Employment of Executive Officers. Any employment by the Company of an executive officer of the Company if:
- The related compensation is required to be reported in the Company's proxy statement under Item 402 of Regulation S-K (generally applicable to "named executive officers"); or
- The executive officer is not an Immediate Family Member of another executive officer or director or nominee for director of the Company, the related compensation would be reported in the Company's proxy statement under Item 402 of Regulation S-K if the executive officer was a "named executive officer," and the Company's Compensation Committee approved (or recommended that the Board approve) such compensation.
- Director Compensation. Any compensation paid to a director if the compensation is required to be reported in the Company's proxy statement under Item 402 of Regulation S-K.
- Certain Transactions with Other Companies. Any transaction with another company at which a Related Party's only relationship is director or beneficial owner of less than 10% of that company's shares, if the aggregate amount involved in any twelve month period does not exceed the greater of $1,000,000 or 2% of that company's total annual revenues;
- Transactions Where all Shareholders Receive Proportional Benefits. Any transaction where the Related Party's interest arises solely from the ownership of the Company's common stock and all holders of the Company's common stock received the same benefit on a pro rata basis;
- Transactions involving Competitive Bids. Any transaction involving a Related Party where the rates or charges involved are determined by competitive bids;
- Regulated Transactions. Any transaction with a Related Party involving the rendering of services as a common or contract carrier, or public utility, at rates or charges fixed in conformity with law or governmental authority; and
- Certain Bank-Related Services. Any transactions with a Related Party involving services as a bank depository of funds, transfer agent, registrar, trustee under a trust indenture or similar services.

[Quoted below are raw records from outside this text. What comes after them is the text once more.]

Se 10.979 1.147 -0.954
Se 8.627 12.323 -0.968
Se 8.651 5.082 -0.942
Se 10.725 8.718 -0.902
Se 4.223 4.917 -0.811
Te 12.937 5.053 -0.796
Te 12.988 12.53 -0.836
Se 2.315 1.36 -0.729
Se 2.076 8.66 -0.675
Se 4.15 12.584 -0.692
Mg 8.972 2.6 -0.393
Te 6.445 8.671 -0.254
Mg 6.469 13.57 -0.296
Mg 12.919 9.844 -0.1
Mg 10.62 13.712 -0.06
Mg 0.08 2.366 -0.046
Mg 6.389 5.905 0.078
Mg 10.645 6.331 0.145
Mg 4.043 10.144 0.096
Mg 2.296 6.278 0.213
Mg 8.785 10.057 0.161
Mg 2.22 13.945 0.213
Mg 4.189 2.681 0.889
Se 9.156 2.631 2.152
Se 10.651 6.248 2.653
Te 0.058 10.008 2.68
Se 8.835 10.055 2.727
Se 4.237 10.162 2.708
Te 6.238 6.11 2.805
Se 2.14 6.307 2.781
Mg 6.493 8.87 2.896
Mg 12.867 5.224 3.32
Mg 10.817 8.591 3.477
Mg 3.963 4.497 3.655
Mg 2.358 8.709 3.686

Mg in place of one Te atom (Mg25Se16Te7, charge +4), loosely relaxed in r2SCAN+rVV10:
48
Lattice="0 7.4773 -6.9912 0 7.4773 6.9912 12.9914 0 0" pbc="T T T"
Se 4.206 10.033 -4.36
Se 2.228 6.136 -4.257
Te 6.668 6.204 -4.26
Se 10.844 6.312 -4.132
Mg 6.471 8.966 -3.943
Mg 4.335 4.858 -3.46
Mg 8.92 4.787 -3.397
Mg 0.015 5.129 -3.441
Mg 2.772 8.331 -3.212
Mg 9.642 8.244 -2.954
Mg 0.097 2.241 -1.299
Te 6.819 8.754 -1.11
Se 2.259 1.124 -0.854
Te 6.22 1.105 -0.859
Se 4.384 4.975 -0.89
Se 8.92 4.897 -0.753
Se 2.297 8.641 -0.766
Se 10.894 8.901 -0.835
Se 4.36 12.351 -0.778
Se 8.803 12.508 -0.758
Se 10.76 1.319 -0.71
Te 0.019 12.533 -0.677
Te 0.013 4.913 -0.535
Mg 8.408 2.389 -0.216
Mg 6.6 6.088 -0.2
Mg 0.162 9.85 -0.075
Mg 4.421 9.936 -0.011
Mg 6.541 13.431 -0.026
Mg 4.101 2.634 0.064
Mg 10.774 6.596 0.066
Mg 2.455 6.254 0.161
Mg 8.867 10.138 0.189
Mg 2.402 13.71 0.154
Mg 10.728 13.832 0.29
Mg 10.788 3.681 0.872
Se 8.874 2.609 2.432
Se 4.424 9.986 2.546
Se 10.859 6.047 2.626
Te 6.564 6.129 2.57
Se 2.352 6.226 2.703
Se 8.702 9.89 2.734
Te 0.03 9.83 2.821
Mg 6.482 8.763 3.37
Mg 10.626 8.531 3.6
Mg 2.566 8.618 3.568
Mg 4.331 4.912 3.674
Mg 8.739 4.911 3.697
Mg 0.152 5.659 3.688

Mg in place of one Te atom (Mg25Se16Te7, charge -2), relaxed in r2SCAN+rVV10:
48
Lattice="0 7.4773 -6.9912 0 7.4773 6.9912 12.9914 0 0" pbc="T T T"
Mg 12.77 9.353 -4.451
Se 10.608 6.154 -4.371
Se 4.51 10.122 -4.41
Te 6.476 6.178 -4.305
Se 2.077 6.67 -4.343
Se 8.761 9.927 -4.29
Mg 12.947 5.185 -3.807
Mg 6.559 8.874 -3.599
Mg 4.025 5.16 -3.441
Mg 8.733 4.79 -3.347
Mg 2.353 9.323 -3.295
Mg 10.561 8.419 -3.082
Mg 12.856 9.676 -1.346
Se 10.731 1.18 -1.048
Se 2.224 1.297 -0.982
Te 0.027 5.082 -1.01
Se 4.297 5.026 -0.865
Te 6.474 1.311 -0.801
Se 8.688 4.9 -0.763
Se 2.261 8.729 -0.778
Te 6.414 8.807 -0.805
Se 8.683 12.423 -0.82
Te 0.001 12.497 -0.802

- Approvals to be Reported to the Board. The Committee shall notify the Board on a quarterly basis of all Related Party Transactions approved or ratified by the Committee.
- Public Disclosure. All Related Party Transactions are to be disclosed in the Company's applicable filings as required by the Securities Act of 1933, as amended, and the Securities Exchange Act of 1934, as amended, and related rules, or by applicable New York Stock Exchange rules.
The Company's management shall ensure that all Related Party Transactions are approved in accordance with any requirements of the Company's financing or other material agreements.
"5% Stockholder" means an entity or person known by the Company to be the beneficial owner of more than 5% of any class of the Company's voting securities.
"Immediate Family Member" means a child, step-child, parent, stepparent, spouse, sibling, mother-in-law, father-in-law, son-in-law, daughter-in-law, brother-in-law, or sister-in-law of a director, executive officer, nominee for director or 5% Stockholder, and any person (other than a tenant or employee) sharing the household of such director, executive officer, nominee for director or 5% Stockholder.
"Related Party" means any person:
- who is or at any time since the beginning of the Company's last fiscal year was, a director or executive officer of the Company or a nominee to become a director of the Company;
- who is a 5% Stockholder; or
- who is an Immediate Family Member of any of the foregoing persons.
"Related Party Transaction" means any transaction, arrangement or relationship or series of similar transactions, arrangements or relationships (including any indebtedness or guarantee of indebtedness) in which
- the aggregate amount involved will or may be expected to exceed $120,000;
- the Company is a participant; and
- any Related Party has or will have a direct or indirect interest.